> TASK DETAILS
Repeat the lines from the line with "functional: B1WC" to the line with "indium fluoride in" in the listing below, keeping both end lines and adding nothing.

> RECORDS SUPPLIED
HLE16 predicts that Cu₂ZnTiS₂Se₂ (space group P1) (remark: doubtful) has a hole mass (harmonic mean over directions) of 1.116 m_e. SevenNet-l3i5+D3(BJ) (machine-learned potential) gives CO2 (space group P42/mnm) (at 2 GPa) a volume of 12.5 Å³/atom. Measurements on CO2 (Pa-3) at ambient pressure find a volume of 14.82 Å³/atom (150 K, diffraction). PBEsol gives CuAuBiSn2 (space group P3m1) (remark: without LO-TO splitting) a top optical phonon of 182 cm-1. r2SCAN gives Fe₂Co₃Pt₂Ni (space group I-4m2) a volume of 12.3 Å³/atom. PBEsol+D3(BJ) gives Sr₃GeH₂ (space group Cmcm) (remark: doubtful: it includes the strain energy of another functional's geometry) an energy of formation of -0.56 eV/atom. vdW-DF3-opt2 gives C₈H₁₉AlCl₂N₂ (space group P2₁) a mean electron mass of 1.08 m_e. r2SCAN predicts that Zr₂CrAg (space group P4/mmm) has a volume of 18.5 Å³/atom. HISS gives FeV₂TeO₅ (space group Cm) a net moment of 0.67 μB/atom. PBEsol predicts that Mn5B2Ga (space group I4/mcm) has a density of 7.646 g/cm³, a mean distance to the nearest neighbour of 2.144 Å, a lattice constant a of 5.571 Å, a lattice constant c of 10.25 Å and a mean distance from the Ga site to its 10 nearest neighbours of 2.445 Å. r2SCAN+rVV10 predicts that Ca2LiZn3Al4 (space group P-4m2) has a volume of 19.4 Å³/atom. PBEsol predicts that WCo₇ (space group Fm-3m) has an elastic constant C44 of 184.7 GPa, a largest spin moment on one atom of 1.812 μB, a magnetocrystalline anisotropy (positive for an easy axis) of 0.000 meV/atom, a magnetocrystalline anisotropy per volume (positive for an easy axis) of 0.000 MJ/m³, an orbital moment of the most magnetic element of 0.052 μB and a Poisson's ratio (Hill average) of 0.301. HSE06+D3 predicts that AgNCO (space group P2₁/m) (at 1.5 GPa) has a calculated band gap of 4.52 eV. HSE06 predicts that Ag3PS4 (space group P-43m) has a calculated smallest direct gap of 1.935 eV. In experiments on Ag3PS4 (Pmn21), the band gap is 2.43 eV (powder, diffuse reflectance). rSCAN gives TiS₂ (titanium disulphide) (space group Pa-3) a density of states within about 0.4 eV of the Fermi level of 0.502 states/eV per atom. r2SCAN gives Ba2Ca4TiO8 (space group I4/mmm) (on the lattice of Ba2Sr4TiO8) a median energy of the optical transitions of 7.718 eV. HSE06 predicts that AsPTe₂S₄ (space group P1) has a calculated smallest direct gap of 1.484 eV. PET-OMat-S (machine-learned potential) predicts that TaVCo₃Cu (space group R3m) has a volume of 12.4 Å³/atom. PBEsol predicts that PtTl₂F₆ (space group P-3m1) (uniaxial [1-100] strain of +3%) has a volume of 16.2 Å³/atom. LDA gives ordered Hg₀.₂₅Zn₀.₇₅S (space group Amm2) (Imm2 ordering) (remark: doubtful: it includes the strain energy of another functional's geometry) an energy of formation of -0.71 eV/atom. LMBJ predicts that α-elemental boron has a calculated band gap of 1.69 eV. As measured, B (phase not stated) has a band gap of 1.55 eV (298 K). OFR2 gives Li₅PSe (space group P4/mmm) (remark: doubtful) a hole mass (harmonic mean over directions) of 0.469 m_e. BEEF-vdW predicts that KCoGaF₆ (space group P312) has a largest spin moment on one atom of 2.701 μB. optPBE-vdW gives Zr₄GaSi (space group I422) a volume of 20.1 Å³/atom. r2SCAN+rVV10 gives Se7O6F30 (space group R-3) a volume of 12.1 Å³/atom.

DFT results

Sr3MoO6 in P21/c, at 4 GPa
functional: HSE06
calculated lowest direct band-gap energy E_dir: 3.944 eV

Ge2H2Cl4 in P21/c
functional: HISS
calculated lowest direct band-gap energy E_dir: 6.123 eV

bismuth rhodium fluoride BiRhF6 in R-3
functional: HSE06
calculated lowest direct band-gap energy E_dir: 4.045 eV

AlSH in P1, on the lattice of GaSH
functional: HSE06+D3(BJ)
calculated lowest direct band-gap energy E_dir: 3.555 eV

ordered Cd0.125Zn0.875Te in P3m1
functional: B1WC
calculated lowest direct band-gap energy E_dir: 1.849 eV

SnSi5N8 in I-4
functional: DD-RSH-CAM
calculated lowest direct band-gap energy E_dir: 5.590 eV

In3Al2PSb4 in Cm, +1.5% shear strain between [010] and [001]
functional: HSE06
calculated lowest direct band-gap energy E_dir: 0.823 eV
E(ε) − E(0): 0.552 meV/atom
shear stress τ: 0.388 GPa

indium fluoride in R-3c, -3% biaxial strain in the (0001) plane
functional: r2SCAN
calculated lowest direct band-gap energy E_dir: 5.029 eV
observed: unstrained InF3 (R-3c): band gap = 8.2 eV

Li2Y3Au3 in #193; DFT-r2SCAN (remark: +2.58 eV and +2.62 eV on other faces); difference in adsorption energies (H minus S) at the r²SCAN level: 2.04 eV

> RESPONSE FOR THIS EXERCISE
functional: B1WC
calculated lowest direct band-gap energy E_dir: 1.849 eV

SnSi5N8 in I-4
functional: DD-RSH-CAM
calculated lowest direct band-gap energy E_dir: 5.590 eV

In3Al2PSb4 in Cm, +1.5% shear strain between [010] and [001]
functional: HSE06
calculated lowest direct band-gap energy E_dir: 0.823 eV
E(ε) − E(0): 0.552 meV/atom
shear stress τ: 0.388 GPa

indium fluoride in R-3c, -3% biaxial strain in the (0001) plane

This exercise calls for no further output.